- Your goal -
Search the listing below for the word "silver", and copy every line in which it turns up.

- Records to process -
────

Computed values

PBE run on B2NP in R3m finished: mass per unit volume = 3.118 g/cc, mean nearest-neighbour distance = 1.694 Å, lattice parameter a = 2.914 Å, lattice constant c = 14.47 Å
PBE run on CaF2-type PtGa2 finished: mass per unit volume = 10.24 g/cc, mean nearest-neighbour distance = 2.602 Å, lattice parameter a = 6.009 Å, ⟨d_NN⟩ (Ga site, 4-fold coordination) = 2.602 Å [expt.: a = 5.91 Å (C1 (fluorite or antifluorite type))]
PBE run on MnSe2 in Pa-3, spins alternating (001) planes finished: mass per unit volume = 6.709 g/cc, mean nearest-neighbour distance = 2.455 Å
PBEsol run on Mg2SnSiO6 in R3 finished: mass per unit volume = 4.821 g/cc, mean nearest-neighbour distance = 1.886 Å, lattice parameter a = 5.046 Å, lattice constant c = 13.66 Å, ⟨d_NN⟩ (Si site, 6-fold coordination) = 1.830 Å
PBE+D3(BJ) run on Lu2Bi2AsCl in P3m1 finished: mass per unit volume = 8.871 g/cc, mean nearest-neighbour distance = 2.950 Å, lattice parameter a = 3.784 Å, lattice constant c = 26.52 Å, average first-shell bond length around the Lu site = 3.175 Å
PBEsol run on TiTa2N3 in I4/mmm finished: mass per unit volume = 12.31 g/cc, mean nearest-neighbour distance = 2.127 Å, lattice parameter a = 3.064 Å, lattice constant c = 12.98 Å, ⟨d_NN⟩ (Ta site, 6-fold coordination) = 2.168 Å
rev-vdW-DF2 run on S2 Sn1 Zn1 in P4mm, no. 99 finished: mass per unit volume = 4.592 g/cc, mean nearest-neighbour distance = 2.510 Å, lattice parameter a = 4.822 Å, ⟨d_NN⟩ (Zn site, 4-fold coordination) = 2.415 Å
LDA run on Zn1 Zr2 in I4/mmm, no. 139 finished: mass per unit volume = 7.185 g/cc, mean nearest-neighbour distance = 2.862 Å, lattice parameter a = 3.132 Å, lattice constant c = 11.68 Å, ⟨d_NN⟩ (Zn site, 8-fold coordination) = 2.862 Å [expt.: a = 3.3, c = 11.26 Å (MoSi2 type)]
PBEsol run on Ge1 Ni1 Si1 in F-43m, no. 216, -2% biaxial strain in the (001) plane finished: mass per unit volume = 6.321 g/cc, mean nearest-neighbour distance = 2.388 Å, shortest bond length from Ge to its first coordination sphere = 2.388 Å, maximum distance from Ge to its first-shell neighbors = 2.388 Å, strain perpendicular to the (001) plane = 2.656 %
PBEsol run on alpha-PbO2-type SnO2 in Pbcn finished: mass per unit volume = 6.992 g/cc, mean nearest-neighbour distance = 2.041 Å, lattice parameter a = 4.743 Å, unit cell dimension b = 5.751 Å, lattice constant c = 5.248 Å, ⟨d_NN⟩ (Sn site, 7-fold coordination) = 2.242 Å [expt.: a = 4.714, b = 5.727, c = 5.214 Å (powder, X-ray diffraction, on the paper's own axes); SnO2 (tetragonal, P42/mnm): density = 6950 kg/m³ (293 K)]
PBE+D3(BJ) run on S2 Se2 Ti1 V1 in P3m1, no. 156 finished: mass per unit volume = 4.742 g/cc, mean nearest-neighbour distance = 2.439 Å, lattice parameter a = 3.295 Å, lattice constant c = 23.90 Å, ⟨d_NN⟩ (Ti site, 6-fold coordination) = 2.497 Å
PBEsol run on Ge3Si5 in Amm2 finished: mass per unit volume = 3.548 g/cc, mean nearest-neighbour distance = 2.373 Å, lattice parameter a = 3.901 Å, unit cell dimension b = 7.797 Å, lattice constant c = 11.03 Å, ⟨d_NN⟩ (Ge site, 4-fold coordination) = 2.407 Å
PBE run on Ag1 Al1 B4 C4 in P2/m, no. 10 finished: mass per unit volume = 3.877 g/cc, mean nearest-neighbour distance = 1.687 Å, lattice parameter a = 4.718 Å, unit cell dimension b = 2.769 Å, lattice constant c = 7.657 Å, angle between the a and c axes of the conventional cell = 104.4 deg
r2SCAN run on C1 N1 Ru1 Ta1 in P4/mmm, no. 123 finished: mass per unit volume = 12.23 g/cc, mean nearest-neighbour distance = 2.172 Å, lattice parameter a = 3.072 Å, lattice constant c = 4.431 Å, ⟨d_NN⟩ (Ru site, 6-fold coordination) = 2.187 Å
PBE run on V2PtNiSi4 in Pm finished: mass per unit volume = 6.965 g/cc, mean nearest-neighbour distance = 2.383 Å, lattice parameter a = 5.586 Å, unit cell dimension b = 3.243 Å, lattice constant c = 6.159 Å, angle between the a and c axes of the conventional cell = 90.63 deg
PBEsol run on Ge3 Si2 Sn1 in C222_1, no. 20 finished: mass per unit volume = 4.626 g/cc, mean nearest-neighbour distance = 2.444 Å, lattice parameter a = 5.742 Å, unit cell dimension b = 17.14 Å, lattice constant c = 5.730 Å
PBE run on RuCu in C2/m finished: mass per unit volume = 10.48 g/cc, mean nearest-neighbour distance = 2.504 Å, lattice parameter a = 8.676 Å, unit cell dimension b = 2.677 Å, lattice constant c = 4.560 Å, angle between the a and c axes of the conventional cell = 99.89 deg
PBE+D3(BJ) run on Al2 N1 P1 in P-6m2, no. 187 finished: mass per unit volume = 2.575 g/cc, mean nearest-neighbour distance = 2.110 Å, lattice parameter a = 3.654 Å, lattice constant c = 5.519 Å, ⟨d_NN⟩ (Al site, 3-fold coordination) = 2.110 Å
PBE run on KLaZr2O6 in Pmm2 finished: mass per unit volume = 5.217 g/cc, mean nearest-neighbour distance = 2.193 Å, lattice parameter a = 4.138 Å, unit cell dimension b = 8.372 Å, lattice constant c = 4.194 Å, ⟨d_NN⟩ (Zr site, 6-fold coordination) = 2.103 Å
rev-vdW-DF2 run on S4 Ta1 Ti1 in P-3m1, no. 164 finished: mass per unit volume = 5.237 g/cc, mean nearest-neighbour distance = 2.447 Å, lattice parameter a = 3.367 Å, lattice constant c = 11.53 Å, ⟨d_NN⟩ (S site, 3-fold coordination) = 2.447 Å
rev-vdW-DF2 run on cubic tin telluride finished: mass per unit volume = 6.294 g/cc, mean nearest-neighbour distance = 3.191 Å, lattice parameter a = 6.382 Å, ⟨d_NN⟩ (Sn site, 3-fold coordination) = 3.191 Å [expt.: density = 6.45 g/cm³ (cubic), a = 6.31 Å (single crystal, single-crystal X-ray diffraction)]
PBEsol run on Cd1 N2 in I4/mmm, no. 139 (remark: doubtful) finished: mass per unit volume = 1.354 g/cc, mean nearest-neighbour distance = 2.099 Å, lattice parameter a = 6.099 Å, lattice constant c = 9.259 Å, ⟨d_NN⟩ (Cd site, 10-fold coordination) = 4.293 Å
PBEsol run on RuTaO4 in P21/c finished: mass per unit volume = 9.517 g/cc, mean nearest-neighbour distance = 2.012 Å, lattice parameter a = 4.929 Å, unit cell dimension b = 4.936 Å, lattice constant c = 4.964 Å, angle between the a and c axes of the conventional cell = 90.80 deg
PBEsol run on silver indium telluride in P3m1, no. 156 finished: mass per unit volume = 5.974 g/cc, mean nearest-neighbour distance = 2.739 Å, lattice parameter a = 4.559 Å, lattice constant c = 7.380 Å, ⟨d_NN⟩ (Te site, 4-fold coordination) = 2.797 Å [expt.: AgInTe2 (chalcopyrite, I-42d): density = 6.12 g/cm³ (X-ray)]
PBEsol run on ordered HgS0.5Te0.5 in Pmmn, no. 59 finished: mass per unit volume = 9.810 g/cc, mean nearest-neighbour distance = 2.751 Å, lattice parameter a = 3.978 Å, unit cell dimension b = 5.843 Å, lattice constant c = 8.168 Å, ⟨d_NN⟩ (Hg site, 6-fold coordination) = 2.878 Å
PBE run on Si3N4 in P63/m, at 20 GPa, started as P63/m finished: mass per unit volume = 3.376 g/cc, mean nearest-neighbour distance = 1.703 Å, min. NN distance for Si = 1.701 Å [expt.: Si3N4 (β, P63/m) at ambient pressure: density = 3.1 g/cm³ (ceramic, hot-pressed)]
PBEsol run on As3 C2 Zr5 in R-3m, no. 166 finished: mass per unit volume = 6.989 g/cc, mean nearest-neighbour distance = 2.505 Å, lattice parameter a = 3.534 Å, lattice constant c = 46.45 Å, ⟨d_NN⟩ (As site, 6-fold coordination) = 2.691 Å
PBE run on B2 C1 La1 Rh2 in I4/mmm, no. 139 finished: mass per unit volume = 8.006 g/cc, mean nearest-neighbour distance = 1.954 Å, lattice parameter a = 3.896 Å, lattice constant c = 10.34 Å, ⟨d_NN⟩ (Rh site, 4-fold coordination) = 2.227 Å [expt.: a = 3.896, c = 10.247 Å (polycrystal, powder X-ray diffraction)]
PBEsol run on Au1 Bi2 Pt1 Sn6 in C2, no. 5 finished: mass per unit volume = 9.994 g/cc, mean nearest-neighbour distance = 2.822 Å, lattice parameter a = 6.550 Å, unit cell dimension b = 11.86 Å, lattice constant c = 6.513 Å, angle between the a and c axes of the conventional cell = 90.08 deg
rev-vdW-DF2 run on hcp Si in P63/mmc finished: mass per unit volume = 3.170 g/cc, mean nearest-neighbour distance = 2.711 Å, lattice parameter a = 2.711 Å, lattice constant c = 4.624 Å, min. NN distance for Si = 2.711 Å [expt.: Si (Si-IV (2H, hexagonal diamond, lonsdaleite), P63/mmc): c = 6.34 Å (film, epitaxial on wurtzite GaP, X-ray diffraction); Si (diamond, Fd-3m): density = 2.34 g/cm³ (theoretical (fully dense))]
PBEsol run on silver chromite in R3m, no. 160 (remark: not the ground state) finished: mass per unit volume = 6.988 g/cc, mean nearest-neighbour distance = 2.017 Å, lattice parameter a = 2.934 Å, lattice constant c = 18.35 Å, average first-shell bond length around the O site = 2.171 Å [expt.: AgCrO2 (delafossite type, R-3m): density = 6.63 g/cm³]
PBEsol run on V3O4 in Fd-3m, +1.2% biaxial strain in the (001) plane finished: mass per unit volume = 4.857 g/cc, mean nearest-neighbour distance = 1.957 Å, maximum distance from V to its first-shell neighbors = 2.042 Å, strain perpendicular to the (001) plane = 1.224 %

────

- Answer space -
PBEsol run on silver indium telluride in P3m1, no. 156 finished: mass per unit volume = 5.974 g/cc, mean nearest-neighbour distance = 2.739 Å, lattice parameter a = 4.559 Å, lattice constant c = 7.380 Å, ⟨d_NN⟩ (Te site, 4-fold coordination) = 2.797 Å [expt.: AgInTe2 (chalcopyrite, I-42d): density = 6.12 g/cm³ (X-ray)]
PBEsol run on silver chromite in R3m, no. 160 (remark: not the ground state) finished: mass per unit volume = 6.988 g/cc, mean nearest-neighbour distance = 2.017 Å, lattice parameter a = 2.934 Å, lattice constant c = 18.35 Å, average first-shell bond length around the O site = 2.171 Å [expt.: AgCrO2 (delafossite type, R-3m): density = 6.63 g/cm³]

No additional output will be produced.